The debate over our government collecting the data on nearly every portion of your life – your phone calls, emails, video chats – has been interesting to follow. It's also an extremely important conversation to be having. We shouldn't be so quick to give up our civil liberties, picking and choosing which parts of the Constitution we want to enforce and which parts are negotiable. Like many conservatives, I struggle with finding that balance between fighting terrorism and our privacy. But there are two issues that plague me about the recent revelations. The first is the fact that this administration has taken things to the next level; the sheer volume and scope of the data that is now being collected is astounding and not what many believe to be within the purview of the Patriot Act or our Constitution. The other issue is the blatant hypocrisy on the part of Barack Obama. We can go back as far as 2005 with instances of Obama railing against this very issue. Just like we've come to expect from Obama, he promises and talks out of one side of his mouth and then acts a completely different way. This has become beyond frustrating. How can we trust anything that he says?
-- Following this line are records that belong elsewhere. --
Relaxed structures: Al

One point defect at a time was put into strained Al: Al vacancy; N interstitial. The perfect cell has 36 atoms. Its lattice was held, and the atoms relaxed.

Al (P63/mmc), under -2.4% of biaxial strain in the (0001) plane, relaxed in PBE (VASP):
{"group": "P6_3/mmc", "cell": {"a": 2.788, "c": 4.812}, "sites": [["Al", "2d", "1/3", "2/3", 0.75]]}

A neutral Al vacancy in Al (P63/mmc), under -2.4% of biaxial strain in the (0001) plane, 36-atom cell, relaxed in PBE (VASP):
{"group": "P-6m2", "cell": {"a": 8.365, "c": 9.625}, "sites": [["Al", "1b", 0, 0, 0.5], ["Al", "1c", "1/3", "2/3", 0], ["Al", "1d", "1/3", "2/3", 0.5], ["Al", "1e", "2/3", "1/3", 0], ["Al", "1f", "2/3", "1/3", 0.5], ["Al", "6l", 0.3302, 0.0012, 0], ["Al", "6m", 0.3325, 0.0002, 0.5], ["Al", "6n", 0.2206, 0.1103, 0.2455], ["Al", "6n", 0.222, 0.444, 0.2487], ["Al", "6n", 0.5558, 0.1115, 0.2502]]}

A neutral N interstitial in Al (P63/mmc), under -2.4% of biaxial strain in the (0001) plane, 36-atom cell, relaxed in PBE (VASP):
{"group": "P3m1", "cell": {"a": 8.365, "c": 9.625}, "sites": [["Al", "1a", 0, 0, 0.1262], ["Al", "1a", 0, 0, 0.6311], ["Al", "1b", "1/3", "2/3", 0.1067], ["Al", "1b", "1/3", "2/3", 0.6246], ["Al", "1c", "2/3", "1/3", 0.128], ["Al", "1c", "2/3", "1/3", 0.6283], ["Al", "3d", 0.0899, 0.5449, 0.3653], ["Al", "3d", 0.108, 0.216, 0.377], ["Al", "3d", 0.1105, 0.5553, 0.8716], ["Al", "3d", 0.1112, 0.2223, 0.8776], ["Al", "3d", 0.4442, 0.2221, 0.3796], ["Al", "3d", 0.4451, 0.2225, 0.8766], ["Al", "6e", 0.0006, 0.3329, 0.1252], ["Al", "6e", 0.3316, 0.0011, 0.6271], ["N", "1b", "1/3", "2/3", 0.4251]]}

Relaxed structures: HfZr2O6

In HfZr2O6, every Zr atom was replaced by Ti, Sn or Ta. Each began in the structure of HfZr2O6, and the atoms and the lattice relaxed within its symmetry.

HfTi2O6 (P-3m1), unstable to distortion according to a learned potential, relaxed in PBEsol (VASP):
{"group": "P-3m1", "cell": {"a": 3.469, "c": 8.303}, "sites": [["Hf", "1a", 0, 0, 0], ["O", "2c", 0, 0, 0.2645], ["O", "2d", "1/3", "2/3", 0.4192], ["O", "2d", "1/3", "2/3", 0.9087], ["Ti", "2d", "1/3", "2/3", 0.6575]]}

HfSn2O6 (P-3m1), unstable to distortion according to a learned potential, relaxed in PBEsol (VASP):
{"group": "P-3m1", "cell": {"a": 3.527, "c": 9.069}, "sites": [["Hf", "1a", 0, 0, 0], ["O", "2c", 0, 0, 0.2456], ["O", "2d", "1/3", "2/3", 0.4164], ["O", "2d", "1/3", "2/3", 0.9172], ["Sn", "2d", "1/3", "2/3", 0.6682]]}

HfTa2O6 (P-3m1), held on the lattice of HfZr2O6, relaxed in PBEsol (VASP):
{"group": "P-3m1", "cell": {"a": 3.572, "c": 8.75}, "sites": [["Hf", "1a", 0, 0, 0], ["O", "2c", 0, 0, 0.255], ["O", "2d", "1/3", "2/3", 0.4059], ["O", "2d", "1/3", "2/3", 0.9104], ["Ta", "2d", "1/3", "2/3", 0.6546]]}
Relaxed structures: Nb3VSe8

Shear strain was applied to Nb3VSe8 between [0001] and [1-100]. The strain is the decrease of the right angle between them, in hundredths of a radian. Only the atoms relaxed in the strained cells.

Nb3VSe8 (P3m1), +1.12% shear strain between [0001] and [1-100], spin-polarized, relaxed in PBE+D3(BJ):
{"group": "Cm", "cell": {"a": 5.888, "b": 3.399, "c": 24.319, "beta": 90.64}, "sites": [["Nb", "2a", 0.3339, 0, 0.4971], ["Nb", "2a", 0.4993, 0.5, 0.7524], ["Nb", "2a", 0.4995, 0.5, 0.0027], ["Se", "2a", 0.0035, 0, 0.5666], ["Se", "2a", 0.1631, 0.5, 0.6827], ["Se", "2a", 0.1649, 0.5, 0.1843], ["Se", "2a", 0.1687, 0.5, 0.8214], ["Se", "2a", 0.1698, 0.5, 0.3121], ["Se", "2a", 0.33, 0, 0.9334], ["Se", "2a", 0.3356, 0, 0.0721], ["Se", "2a", 0.4977, 0.5, 0.4276], ["V", "2a", 0.0007, 0, 0.2476]]}

Nb3VSe8 (P3m1), +2.25% shear strain between [0001] and [1-100], spin-polarized, relaxed in PBE+D3(BJ):
{"group": "Cm", "cell": {"a": 5.888, "b": 3.399, "c": 24.32, "beta": 91.29}, "sites": [["Nb", "2a", 0.3359, 0, 0.497], ["Nb", "2a", 0.4969, 0.5, 0.7524], ["Nb", "2a", 0.4985, 0.5, 0.0027], ["Se", "2a", 0.0085, 0, 0.5666], ["Se", "2a", 0.1577, 0.5, 0.6827], ["Se", "2a", 0.1638, 0.5, 0.1843], ["Se", "2a", 0.1692, 0.5, 0.8215], ["Se", "2a", 0.1735, 0.5, 0.312], ["Se", "2a", 0.3261, 0, 0.9334], ["Se", "2a", 0.3377, 0, 0.0721], ["Se", "2a", 0.4967, 0.5, 0.4276], ["V", "2a", 0.002, 0, 0.2476]]}

Nb3VSe8 (P3m1), +3.38% shear strain between [0001] and [1-100], spin-polarized, relaxed in PBE+D3(BJ):
{"group": "Cm", "cell": {"a": 5.889, "b": 3.399, "c": 24.322, "beta": 91.94}, "sites": [["Nb", "2a", 0.3426, 0, 0.4968], ["Nb", "2a", 0.49, 0.5, 0.7525], ["Nb", "2a", 0.4961, 0.5, 0.0029], ["Se", "2a", 0.0006, 0, 0.4274], ["Se", "2a", 0.0179, 0, 0.5663], ["Se", "2a", 0.1479, 0.5, 0.6828], ["Se", "2a", 0.164, 0.5, 0.1843], ["Se", "2a", 0.165, 0.5, 0.8216], ["Se", "2a", 0.1789, 0.5, 0.312], ["Se", "2a", 0.3209, 0, 0.9335], ["Se", "2a", 0.3381, 0, 0.0722], ["V", "2a", 0.0048, 0, 0.2476]]}
Relaxed surfaces of RuFe2Rh (Fm-3m)

Miller indices refer to the conventional cell with roughly a = 6.0 Å. A slab's termination, or an adsorbate's site, needn't be the most stable one. Unless it was free, the lattice is the bulk crystal's, which may come from another functional.

A (110) slab (8 Fe, 4 Rh and 4 Ru atoms, net moment 33.3 μB), relaxed in RPBE:
16
Lattice="4.2822 0 0 0 6.056 0 0 0 20.8433" pbc="T T F"
Fe 2.141 1.498 7.197
Fe 2.141 4.558 7.197
Ru 0 0 7.329
Rh 0 3.028 7.328
Ru 2.141 3.028 9.331
Rh 2.141 0 9.36
Fe 0 1.504 9.35
Fe 0 4.552 9.35
Ru 0 0 11.512
Fe 2.141 1.524 11.493
Rh 0 3.028 11.483
Fe 2.141 4.532 11.493
Rh 2.141 0 13.515
Ru 2.141 3.028 13.514
Fe 0 1.53 13.646
Fe 0 4.526 13.646

A (110) slab with N added as an adsorbate (16 Fe, 1 N, 8 Rh and 8 Ru atoms, net moment 64.4 μB), relaxed in RPBE with the first 16 atoms held:
33
Lattice="4.2822 6.056 0 -4.2822 6.056 0 0 0 20.8433" pbc="T T F"
Fe -2.141 4.558 5.947
Fe 2.141 4.558 5.947
Fe -2.141 7.554 5.947
Fe 2.141 7.554 5.947
Ru 0 0 6.079
Rh 0 3.028 6.078
Ru 0 6.056 6.079
Rh 0 9.084 6.078
Fe 0 1.504 8.1
Ru -2.141 3.028 8.081
Ru 2.141 3.028 8.081
Fe 0 4.552 8.1
Rh -2.141 6.056 8.11
Rh 2.141 6.056 8.11
Fe 0 7.56 8.1
Fe 0 10.608 8.1
Rh -0.014 3.028 10.208
Fe -2.152 4.54 10.223
Fe 2.13 7.572 10.223
Rh 0.001 9.084 10.228
Ru -0.008 0.014 10.275
Fe 2.137 4.536 10.255
Ru -0.008 6.042 10.275
Fe -2.145 7.576 10.255
Ru 2.078 9.084 12.227
Rh -2.128 6.01 12.251
Rh 2.155 6.102 12.251
Ru -2.064 9.084 12.291
Fe -0.006 7.563 12.407
Fe -0.006 10.605 12.407
Fe -0.018 1.525 12.463
Fe -0.018 4.531 12.463
N 0.669 3.028 13.328

A (110) slab with O added as an adsorbate (16 Fe, 1 O, 8 Rh and 8 Ru atoms, net moment 64.8 μB), relaxed in RPBE with the first 16 atoms held:
33
Lattice="4.2822 6.056 0 -4.2822 6.056 0 0 0 20.8433" pbc="T T F"
Fe -2.141 4.558 5.947
Fe 2.141 4.558 5.947
Fe -2.141 7.554 5.947
Fe 2.141 7.554 5.947
Ru 0 0 6.079
Rh 0 3.028 6.078
Ru 0 6.056 6.079
Rh 0 9.084 6.078
Fe 0 1.504 8.1
Ru -2.141 3.028 8.081
Ru 2.141 3.028 8.081
Fe 0 4.552 8.1
Rh -2.141 6.056 8.11
Rh 2.141 6.056 8.11
Fe 0 7.56 8.1
Fe 0 10.608 8.1
Rh 0.009 3.028 10.219
Fe 2.156 4.538 10.209
Fe -2.127 7.574 10.209
Rh 0.011 9.084 10.231
Ru 0.008 0.022 10.281
Fe -2.138 4.53 10.256
Ru 0.008 6.033 10.281
Fe 2.145 7.582 10.256
Rh 2.124 6.001 12.238
Rh -2.158 6.111 12.238
Ru -2.072 9.084 12.201
Ru 2.03 9.084 12.283
Fe 0.005 7.564 12.408
Fe 0.005 10.604 12.408
Fe 0.001 1.529 12.466
Fe 0.001 4.527 12.466
O -0.681 3.028 13.465

A (110) slab (16 Fe, 8 Rh and 8 Ru atoms, net moment 66.7 μB), relaxed in RPBE with the first 16 atoms held:
32
Lattice="4.2822 6.056 0 -4.2822 6.056 0 0 0 20.8433" pbc="T T F"
Fe -2.141 4.558 5.947
Fe 2.141 4.558 5.947
Fe -2.141 7.554 5.947
Fe 2.141 7.554 5.947
Ru 0 0 6.079
Rh 0 3.028 6.078
Ru 0 6.056 6.079
Rh 0 9.084 6.078
Fe 0 1.504 8.1
Ru -2.141 3.028 8.081
Ru 2.141 3.028 8.081
Fe 0 4.552 8.1
Rh -2.141 6.056 8.11
Rh 2.141 6.056 8.11
Fe 0 7.56 8.1
Fe 0 10.608 8.1
Rh 0 3.028 10.235
Fe -2.141 4.532 10.245
Fe 2.141 4.532 10.245
Fe -2.142 7.58 10.245
Fe 2.141 7.58 10.245
Rh 0 9.084 10.236
Ru 0 0 10.262
Ru 0 6.056 10.262
Ru 2.142 3.028 12.272
Rh -2.141 6.056 12.268
Rh 2.141 6.056 12.268
Ru 2.14 9.084 12.272
Fe 0 1.531 12.395
Fe 0 4.525 12.395
Fe 0 7.585 12.394
Fe 0 10.583 12.394
Relaxed structures from a DFT study of perovskite BaTiO3 with 1 Mg for Ba in 8 formula units; stress-free

They can include metastable forms, forms that only their symmetry keeps from distorting, and reference structures, such as a clean host or a free molecule. Many lattices were held, and may come from another functional. Learned potentials proposed many of the starting structures, and made any amorphous part.

A crystal, started in the perovskite structure (Ba7MgTi8O24), loosely relaxed in PBEsol with the lattice free:
{"group": "Amm2", "cell": {"a": 7.792, "b": 11.307, "c": 11.492}, "sites": [["Ba", "2a", 0, 0, 0.0084], ["Ba", "2a", 0, 0, 0.5009], ["Ba", "2b", 0.5, 0, 0.0045], ["Ba", "4d", 0, 0.2466, 0.2518], ["Ba", "4e", 0.5, 0.2466, 0.2545], ["Mg", "2b", 0.5, 0, 0.5787], ["O", "2a", 0, 0, 0.2416], ["O", "2a", 0, 0, 0.7317], ["O", "2b", 0.5, 0, 0.2399], ["O", "2b", 0.5, 0, 0.7552], ["O", "4d", 0, 0.2406, 0.502], ["O", "4e", 0.5, 0.2421, 0.9844], ["O", "8f", 0.2393, 0.1229, 0.8669], ["O", "8f", 0.2463, 0.124, 0.3664], ["O", "8f", 0.2517, 0.1326, 0.117], ["O", "8f", 0.2829, 0.1186, 0.6118], ["Ti", "4c", 0.2461, 0, 0.7635], ["Ti", "4c", 0.2535, 0, 0.2641], ["Ti", "8f", 0.2556, 0.2449, 0.5088]]}

A crystal, started in the perovskite structure (Ba7MgTi8O24), relaxed in PBEsol with the lattice free:
{"group": "P4mm", "cell": {"a": 7.857, "c": 8.226}, "sites": [["Ba", "1a", 0, 0, 0.4811], ["Ba", "1b", 0.5, 0.5, 0.0018], ["Ba", "1b", 0.5, 0.5, 0.4875], ["Ba", "2c", 0, 0.5, 0.4919], ["Ba", "2c", 0, 0.5, 0.9985], ["Mg", "1a", 0, 0, 0.8744], ["O", "4d", 0.2489, 0.2489, 0.5205], ["O", "4d", 0.2497, 0.2497, 0.0123], ["O", "4e", 0, 0.2386, 0.7688], ["O", "4e", 0, 0.2534, 0.2613], ["O", "4f", 0.2464, 0.5, 0.7594], ["O", "4f", 0.25, 0.5, 0.2559], ["Ti", "4d", 0.2465, 0.2465, 0.2307], ["Ti", "4d", 0.2518, 0.2518, 0.7402]]}

A crystal, started in the perovskite structure (Ba7MgTi8O24), relaxed in r2SCAN+rVV10 with the lattice free:
{"group": "P4mm", "cell": {"a": 7.875, "c": 8.275}, "sites": [["Ba", "1a", 0, 0, 0.4818], ["Ba", "1b", 0.5, 0.5, 0.0019], ["Ba", "1b", 0.5, 0.5, 0.4878], ["Ba", "2c", 0, 0.5, 0.4925], ["Ba", "2c", 0, 0.5, 0.9987], ["Mg", "1a", 0, 0, 0.8727], ["O", "4d", 0.2489, 0.2489, 0.5222], ["O", "4d", 0.2489, 0.2489, 0.0128], ["O", "4e", 0, 0.2377, 0.7688], ["O", "4e", 0, 0.2531, 0.2609], ["O", "4f", 0.2464, 0.5, 0.7594], ["O", "4f", 0.2498, 0.5, 0.255], ["Ti", "4d", 0.2461, 0.2461, 0.2295], ["Ti", "4d", 0.2517, 0.2517, 0.7402]]}

A crystal, started in the perovskite structure (Ba7MgTi8O24), relaxed in LDA with the lattice free:
{"group": "P4mm", "cell": {"a": 7.811, "c": 8.045}, "sites": [["Ba", "1a", 0, 0, 0.4826], ["Ba", "1b", 0.5, 0.5, 0.0029], ["Ba", "1b", 0.5, 0.5, 0.4906], ["Ba", "2c", 0, 0.5, 0.0003], ["Ba", "2c", 0, 0.5, 0.4945], ["Mg", "1a", 0, 0, 0.8777], ["O", "4d", 0.2485, 0.2485, 0.5163], ["O", "4d", 0.2506, 0.2506, 0.0097], ["O", "4e", 0, 0.238, 0.7681], ["O", "4e", 0, 0.2535, 0.2601], ["O", "4f", 0.2462, 0.5, 0.7577], ["O", "4f", 0.2501, 0.5, 0.2561], ["Ti", "4d", 0.2467, 0.2467, 0.2343], ["Ti", "4d", 0.2515, 0.2515, 0.7424]]}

It's interesting to note that political opinions on the issue of surveillance have shifted depending on who is in power. Here are the results of a recent Pew survey, as reported by

When the pollsters at Pew asked Democrats in January 2006 how they felt about the NSA's surveillance programs, 37 percent labeled the programs "acceptable," while 61 percent said they were unacceptable. Today, those numbers are exactly the opposite: 64 percent of Democrats now think the NSA's surveillance programs are acceptable, while only 34 percent say they're not.

So whoever's party is in power is not to be trusted by those on the other side of the political spectrum. Representative Charlie Rangel basically said the same thing to MSNBC: “You have to have some confidence in this president. Quite frankly, if it was a different president, I might take a different look at the legislation.” Then you have some like Democrat Rep. James Clyburn saying that this NSA leak is nothing more than part of an effort to embarrass Barack Obama. To think of it in those terms is small-minded, in my opinion. This isn't really about Obama; It is about our Constitution.

Just like the IRS scandal, perhaps we should look at this issue not as Democrats or Republicans but as Americans. To their credit, some liberals were outraged by the targeting of conservative groups by the IRS because they understood that if a different party was in power, the shoe could be on the foot. The problem is not with the parties, the problem is with big government. That is exactly the case when it comes to this NSA surveillance. It doesn't matter whether Obama is in the White House, or Bush, or Hillary Clinton or Rand Paul … the fact is that any government with this scope of power is scary and potentially ripe for abuse. If you'll notice, its the established Washington elite who primarily seem to be defending this NSA program and likely to call Edward Snowden a traitor (John Boehner) or say he's committed an act of treason (Dianne Feinstein).

By the way, if you are a member of the Air Force, you best not be trying to read up on the NSA surveillance program and the Verizon phone records scandal. An email sent from the Air Force's 624th Operations Center reads in part: “Classified documents regarding Verizon phone record collection and court order have been identified as being hosted on publicly accessible Internet Web Sites, most notably "The Guardian" news site. Viewing and/or downloading these documents on Air Force NIPRNET computers could constitute a Classified Message Incident. Therefore, users are not to access these file (sic) for any reason (i.e. viewing, downloading, forwarding, etc.)”

As Tom Blumer as Newsbusters points out, “The Air Force memo effectively keeps service members from accessing Drudge, the New York Times, the Associated Press, and virtually every other national and international news site's home page for the next several days -- if not weeks and months, at the rate things are going.” Have soldiers been essentially dictated not to read about past scandals involving our government? I didn't think so.

By the way, more information from Edward Snowden is said to be forthcoming. At the present moment, his whereabouts are unknown but apparently Russia has offered to consider his request for asylum.